The Auburn Journal has just published a great article from a hiker's perspective on 4wheeling the Rubicon Trail after his attendance at the 62nd Annual Jeeper's Jamboree. The Rubicon Trail Foundation's Facebook page had this to say about the article:
Here is an article in the Auburn Journal written by Eyragon Eidam. Eyragon is an admittedly avid back packer, had his core beliefs of the trail and its users rocked this past weekend at the 62nd Annual Jeepers Jamboree. Here are a few "quotes" from the journalist who just got bit by the off road bug:
"I expected a Mad Max environment, it's nothing like that, people are respectful and friendly."
"This is cleaner than most hiking trails I've ever seen."
"I'm going home and convincing my wife to sell the Honda and buy a Jeep."
We look forward to seeing you and your family on the trail Eyragon!

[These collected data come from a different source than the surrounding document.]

Volume: calculated and measured

La6OsI10 (P-1): calculated: r²SCAN+rVV10 41.75 Å³/atom; DFT (PBE) 45.32 Å³/atom | lab: 41.38 Å³/atom (293 K, diffraction)
SrGe4O9 (P321): calculated: HSEsol 12.44 Å³/atom; hybrid DFT (HSE06) 12.79 Å³/atom; DFT (r2SCAN) 12.73 Å³/atom | lab: 12.60 Å³/atom (293 K, diffraction)
huntite-type YAl3(BO3)4: calculated: DFT (PBE) 9.25 Å³/atom; revPBE 9.42 Å³/atom; PBE0 8.97 Å³/atom; DFT (r2SCAN) 8.99 Å³/atom; hybrid DFT (HSE06) 8.97 Å³/atom | lab: 9.02 Å³/atom (diffraction); 9.03 Å³/atom (diffraction)
PbO2 (P42/mnm): calculated: DFT (PBEsol) 15.65 Å³/atom; PW91 16.21 Å³/atom; CHGNet 0.3.0 (machine-learned potential) 16.75 Å³/atom | lab: 13.88 Å³/atom (diffraction); 13.88 Å³/atom (diffraction); 13.87 Å³/atom (diffraction)
Na3SiTe3 (P21/c): calculated: DFT (r2SCAN) 31.19 Å³/atom; r²SCAN+rVV10 30.38 Å³/atom | lab: 30.87 Å³/atom (diffraction)
UVN2 (Pnma): calculated: DFT (PBE) 11.48 Å³/atom; DFT (r2SCAN) 11.52 Å³/atom | lab: 11.57 Å³/atom (diffraction)
Ho2CuGe4O12 (P-1): calculated: DFT (PBE) 13.62 Å³/atom; r²SCAN+U 13.08 Å³/atom; DFT (r2SCAN) 13.07 Å³/atom; r²SCAN+rVV10 12.94 Å³/atom | lab: 13.06 Å³/atom (diffraction)
CuTe2Cl (P21/c): calculated: DFT (r2SCAN) 28.72 Å³/atom; optB86b-vdW 27.08 Å³/atom; r²SCAN+rVV10 27.24 Å³/atom; DFT (PBE) 30.79 Å³/atom; r²SCAN+D4 27.64 Å³/atom | lab: 27.39 Å³/atom (diffraction)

Benchmark for DyHg (Pm-3m)

Volume: calculated: DFT-r2SCAN 25.11 Å³/atom; DFT-PBEsol 25.08 Å³/atom; MACE-MPA-0 (machine-learned potential) 25.77 Å³/atom | expt.: 24.84 Å³/atom (diffraction)
Lattice constant a: calculated: DFT-PBEsol 3.688 Å | expt.: 3.676 Å (CsCl type, 298 K)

How well do first-principles methods describe C6H4N2O7 (P21)?

Volume. Calculations give 9.22 Å³/atom with r2SCAN+rVV10. Measurements give 9.60 Å³/atom (153 K, diffraction).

How well do first-principles methods describe hexagonal Laves phase TaCr2?

### Lattice constant c
| source | value | notes |
|---|---|---|
| r2SCAN | 7.993 Å | calculated |
| PBEsol | 7.965 Å | calculated |
| PBE | 8.043 Å | calculated |
| measured | 8.07 Å | C14 |
| measured | 8.082 Å | MgZn2 type (C14) |
| measured | 8.05 Å | C14 |
| measured | 8.062 Å | MgZn2 type (C14), high-temperature form |

### Density
| source | value | notes |
|---|---|---|
| r2SCAN | 11.53 g/cm³ | calculated |
| LDA | 12.02 g/cm³ | calculated |
| r2SCAN+rVV10 | 11.62 g/cm³ | calculated |
| PBEsol | 11.72 g/cm³ | calculated |
| PBE | 11.34 g/cm³ | calculated |
| measured | 11.2 g/cm³ | C14 |

### Volume
| source | value | notes |
|---|---|---|
| SevenNet-l3i5 (machine-learned potential) | 13.92 Å³/atom | calculated |
| vdW-DF3-opt1 | 13.5 Å³/atom | calculated |
| LDA | 13.13 Å³/atom | calculated |
| HSE06 | 13.49 Å³/atom | calculated |
| PET-OMAD-S (machine-learned potential) | 13.44 Å³/atom | calculated |
| PBE | 13.88 Å³/atom | calculated |
| PBEsol | 13.46 Å³/atom | calculated |
| r2SCAN+rVV10 | 13.58 Å³/atom | calculated |
| PET-OMat-S (machine-learned potential) | 13.88 Å³/atom | calculated |
| MACE-MPA-0 (machine-learned potential) | 13.95 Å³/atom | calculated |
| r2SCAN | 13.68 Å³/atom | calculated |
| measured | 14.11 Å³/atom | diffraction |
How well do first-principles methods describe Ag2PS3 (P21/c)?

Volume
- calculated, DFT-r2SCAN: 21.48 Å³/atom
- calculated, r²SCAN+rVV10: 20.61 Å³/atom
- expt.: 20.92 Å³/atom (diffraction)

How well do first-principles methods describe BiPO4 (P3121)?

Density. Calculations give 6.17 g/cm³ with DFT (PBE). Measurements give 5.534 g/cm³ (ximengite, X-ray).

Volume. Calculations give 13.63 Å³/atom with DFT (PBE). Experiment gives 15.08 Å³/atom (diffraction).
MgZn2-type YRu2: calculated and measured properties

Band gap. Calculations give 0.00 eV with PBEsol, 0.00 eV with HSE06, 0.00 eV with LAK, 0.00 eV with r²SCAN+SOC, 0.00 eV with PBE, 0.00 eV with AM05, 0.00 eV with MS1, 0.00 eV with r²SCAN+rVV10 and 0.00 eV with r2SCAN. Experiment gives 0 eV (C14, a metal, no gap).

Lattice constant a. Calculations give 5.225 Å with r2SCAN. Experiment gives 5.256 Å (C14) and 5.257 Å (MgZn2 type (C14)).

Lattice constant c. Calculations give 8.942 Å with r2SCAN. In the lab it is 8.792 Å (C14) and 8.853 Å (MgZn2 type (C14)).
Benchmark for PBr3 (Pnma)

Density
- experiment: 3.47 g/cm³ (from unit cell)
- calculated, PBE+D3: 3.48 g/cm³
- calculated, r2SCAN+rVV10: 3.56 g/cm³
- calculated, r2SCAN+D4: 3.42 g/cm³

Benchmark for CuF2·2H2O (C2/m)

Density
- lab: 2.934 g/cm³
- calculated, r2SCAN+U+rVV10: 3.17 g/cm³
- calculated, r2SCAN+rVV10: 3.15 g/cm³

Formation energy
- lab: -274.5 kcal/mol for CuF2(H2O)2, or -1.323 eV/atom (formation enthalpy, 298 K)
- lab: -1148 kJ/mol for CuF2(H2O)2, or -1.322 eV/atom (formation enthalpy, 298 K)
- lab: -1169 kJ/mol for CuF2(H2O)2, or -1.346 eV/atom (formation enthalpy, monoclinic)
- lab: -1158.5 kJ/mol for CuF2(H2O)2, or -1.3341 eV/atom (formation enthalpy, single crystal, 298.15 K)
- calculated, r2SCAN+rVV10: -1.355 eV/atom
- calculated, r2SCAN+U+rVV10: -1.375 eV/atom

Curie-Weiss temperature
- lab: -37 K
- calculated, r2SCAN+U+rVV10: -27 K

Néel temperature
- lab: 10.92 K (fluorine NMR)
- calculated, r2SCAN+U+rVV10: 15 K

hcp Mg (P63/mmc): calculated and measured properties

Young's modulus: calculated: r2SCANh 60.1 GPa; DFT (LDA) 53.37 GPa; revTPSS 51.4 GPa; LAK 62.9 GPa; OFR2 57 GPa; DFT-PBEsol 51.17 GPa; PBE0 61.7 GPa; DFT-r2SCAN 56.3 GPa; HSE06+D3 63 GPa; DFT-PBE 48.56 GPa; optB88-vdW 43.2 GPa; MACE-MPA-0 (machine-learned potential) 48.47 GPa; vdW-DF3-opt2 44.7 GPa; DFT-HSE06 52.7 GPa | expt.: 44.8 GPa (hcp); 45 GPa (soft); 44 GPa (tensile); 44.7 GPa (isotropic)
C33: calculated: MS2 62.5 GPa; DFT-HSE06 72.7 GPa; PBE0 76.3 GPa; rVV10 67.8 GPa; DFT-PBEsol 69.74 GPa; revPBE+D3 80.9 GPa; B3LYP 66 GPa; MEAM (force field) 69.73 GPa; DFT-PBE 66.08 GPa; SCAN 64.6 GPa; r2SCAN+D3 80.8 GPa; DFT-r2SCAN 75.6 GPa; PET-MAD-S 1.6 (machine-learned potential) 73.11 GPa; PET-OMAD-S (machine-learned potential) 67.66 GPa | expt.: 58.7 GPa (hexagonal, single crystal)
C12: calculated: MACE-MPA-0 (machine-learned potential) 28.3 GPa; RPBE 25.2 GPa; LAK 31.2 GPa; MEAM (force field) 26.05 GPa; PBE0 23.7 GPa; rVV10 30.1 GPa; DFT-HSE06 26.1 GPa; DFT-PBE 26.29 GPa; r2SCAN+D3 31.2 GPa; revTPSS 29.5 GPa; HSEsol 27.3 GPa; DFT-r2SCAN 28.11 GPa; DFT (LDA) 27.75 GPa; optB86b-vdW 27.7 GPa | expt.: 25 GPa (hexagonal, single crystal, 298 K, adiabatic); 25.9 GPa
Melting point: calculated: DFT-PBEsol 935.5 K; DFT-r2SCAN 1043 K | expt.: 650 °C, or 923 K (hcp)
Electron-phonon coupling: calculated: DFT-r2SCAN 0.23; DFT-PBEsol 0.239; linear response in r2SCAN 0.23 | expt.: 0.29 (hcp, tunnelling, proximity tunnel effect); 0.28 (point-contact (transport-like) lambda, free-electron model, point-contact spectroscopy); 0.35
Debye temperature: calculated: revPBE 395 K; PET-OMat-S (machine-learned potential) 387.9 K; PET-OMAD-S (machine-learned potential) 388 K; vdW-DF2 385.1 K; BLYP 368.6 K; MEAM (force field) 383.4 K; DFT-r2SCAN 415.6 K; DFT-PBE 384.5 K; EAM (force field) 347.4 K; PET-MAD-S 1.6 (machine-learned potential) 398.4 K; DFT-PBEsol 393.6 K; DFT (LDA) 398.3 K; MACE-MPA-0 (machine-learned potential) 381.6 K | expt.: 400 K (hcp); 330 K (average value); 320 K (calorimetric, from Cv measurements); 406 K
SrC2 (C2/c): calculated and measured properties

Volume: calculated: DFT-r2SCAN 17.86 Å³/atom | experiment: 19.25 Å³/atom (diffraction)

Tm5Si2Sb2 (Cmce): calculated and measured properties

Volume: calculated: r2SCAN meta-GGA 24.67 Å³/atom | experiment: 24.52 Å³/atom (diffraction)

black phosphorus (P) (Cmce): calculated and measured properties

Young's modulus
- measured: 46 GPa (black phosphorus, suspended few-layer flakes 4-30 nm thick, in high vacuum, AFM nanoindentation)
- calculated, r²SCAN: 44 GPa

Bulk modulus
- measured: 29.8 GPa (A17 orthorhombic, 300 K, high-pressure powder XRD in diamond anvil cell)
- measured: 30.4 GPa (black, 298 K, isothermal)
- calculated, r²SCAN: 29 GPa

Cohesive energy
- measured: 3.43 eV per atom (black phosphorus)
- calculated, r²SCAN: 3.39 eV/atom
- calculated, GGA-PBE: 3.48 eV/atom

How well do first-principles methods describe koutekite (Cu5As2)?

Volume. Calculations give 13.25 Å³/atom with r2SCAN+rVV10 and 13.43 Å³/atom with r2SCAN. Experiment gives 13.57 Å³/atom (diffraction).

How well do first-principles methods describe YbGa2Ge3 (Cmc21)?

Volume: calculated: r2SCAN 21.4 Å³/atom | lab: 21.68 Å³/atom (diffraction)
How well do first-principles methods describe γ-Ag10Te4Br3?

Volume. Calculations give 24.85 Å³/atom with r2SCAN. Experiment gives 24.45 Å³/atom (293 K, diffraction).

Volume, by material and method

γ-eucryptite (LiAlSiO4) (Pc)
- measured: 11.67 Å³/atom (diffraction)
- calculated, DFT-r2SCAN: 11.51 Å³/atom

UGa3 (Pm-3m)
- measured: 19.16 Å³/atom (diffraction)
- calculated, DFT (LDA): 17.96 Å³/atom
- calculated, DFT-HSE06: 19.41 Å³/atom
- calculated, MACE-MPA-0 (machine-learned potential): 19.7 Å³/atom
- calculated, DFT-PBEsol: 18.51 Å³/atom
- calculated, HISS: 19.42 Å³/atom
- calculated, DFT-r2SCAN: 19.27 Å³/atom

Th(SO4)2·9H2O (P21/m)
- measured: 9.27 Å³/atom (298 K, diffraction)
- calculated, r2SCAN+rVV10: 9 Å³/atom

C5H4CuN3O (Pnma)
- measured: 11.05 Å³/atom (295 K, diffraction)
- calculated, r2SCAN+rVV10: 10.42 Å³/atom

Nb3Au2 (I4/mmm)
- measured: 17.34 Å³/atom (diffraction)
- calculated, DFT-PBEsol: 17.25 Å³/atom
- calculated, DFT-PBE: 17.93 Å³/atom
- calculated, DFT-r2SCAN: 17.69 Å³/atom
- calculated, DFT (LDA): 17.08 Å³/atom
- calculated, BLYP: 18.8 Å³/atom
- calculated, r2SCAN+rVV10: 17.5 Å³/atom
- calculated, DFT-HSE06: 17.53 Å³/atom
- calculated, PET-OMAD-S (machine-learned potential): 17.24 Å³/atom

Sr(VO)2(PO4)2·4H2O (Cc)
- measured: 9.52 Å³/atom (diffraction)
- calculated, r2SCAN+U: 9.46 Å³/atom

C4H2O4Pb (P21/c)
- measured: 12.17 Å³/atom (293 K, diffraction)
- calculated, r2SCAN+rVV10: 11.6 Å³/atom

Co2NbSn (Fm-3m)
- measured: 14.56 Å³/atom (diffraction)
- calculated, DFT (LDA): 13.67 Å³/atom
- calculated, vdW-DF-cx: 14.38 Å³/atom
- calculated, r2SCAN+rVV10: 14.48 Å³/atom
- calculated, DFT-PBEsol: 14.08 Å³/atom
- calculated, DFT-r2SCAN: 14.61 Å³/atom
- calculated, MACE-MPA-0 (machine-learned potential): 14.46 Å³/atom
- calculated, HISS: 14.65 Å³/atom
- calculated, DFT-HSE06: 14.7 Å³/atom

C6I2F4 (P21/c)
- measured: 17.39 Å³/atom (180 K, diffraction)
- calculated, r2SCAN+D3(BJ)-ATM: 17.75 Å³/atom
- calculated, r2SCAN+rVV10: 16.55 Å³/atom
- calculated, HSE06+D3: 18.69 Å³/atom
- calculated, PET-MAD-S 1.6+D3(BJ) (machine-learned potential): 17.75 Å³/atom
- calculated, PET-OMat-S+D3(BJ) (machine-learned potential): 17.92 Å³/atom
- calculated, rVV10: 17.2 Å³/atom
- calculated, r2SCAN+D3(BJ): 17.62 Å³/atom

C6H22CuN4O8 (P-1)
- measured: 7.93 Å³/atom (180 K, diffraction)
- calculated, r2SCAN+rVV10: 7.48 Å³/atom

CoU2F10·8H2O (P21/c)
- measured: 9.38 Å³/atom (294 K, diffraction)
- calculated, r2SCAN+U+rVV10: 9.05 Å³/atom

NdCuS2 (P21/c)
- measured: 19.83 Å³/atom (diffraction)
- calculated, DFT-PBE: 20.13 Å³/atom
- calculated, DFT-HSE06: 19.99 Å³/atom
- calculated, DFT-r2SCAN: 19.93 Å³/atom
- calculated, r2SCAN+rVV10: 19.64 Å³/atom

Net moment: calculated and measured

### Li2NiMn3O8 (P4332)
| source | value | notes |
|---|---|---|
| DFT (r2SCAN) | 0.5 μB/atom | calculated |
| r²SCAN+U | 0.5 μB/atom | calculated |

The article includes some snippets from interviews with Bob Sweeney, president of Jeepers and Jeep Jamboree Inc. and Sean Russell, director of the Rubicon Trail Foundation. Perhaps the best part is the focus on protecting the environment and preserving this trail for future generations:
Despite criticism to the contrary, organizers and drivers with the Jamboree were very conscious of their environmental “tireprint” on the rugged, wild landscape. In addition to environmentally friendly oil spill clean up kits and a pack-it-in, pack-it-out mentality, participants could be seen stopping trailside to pickup errant litter left by other trail users.Head on over to The Auburn Journal to read the entire article and see for yourself the positive impression we made in the mind of a non-4wheeler.
Sweeney said these ongoing efforts will not only help to ensure the use of the trail for future years, but also help to keep the area a place people want to visit in between Jamborees.
“We’re more environmentally conscious than hikers,” Sweeney said.
Sean Russell, director of the Rubicon Trail Foundation, said partnerships among government agencies, the Jamboree and volunteer groups are key in preserving the trail for future generations.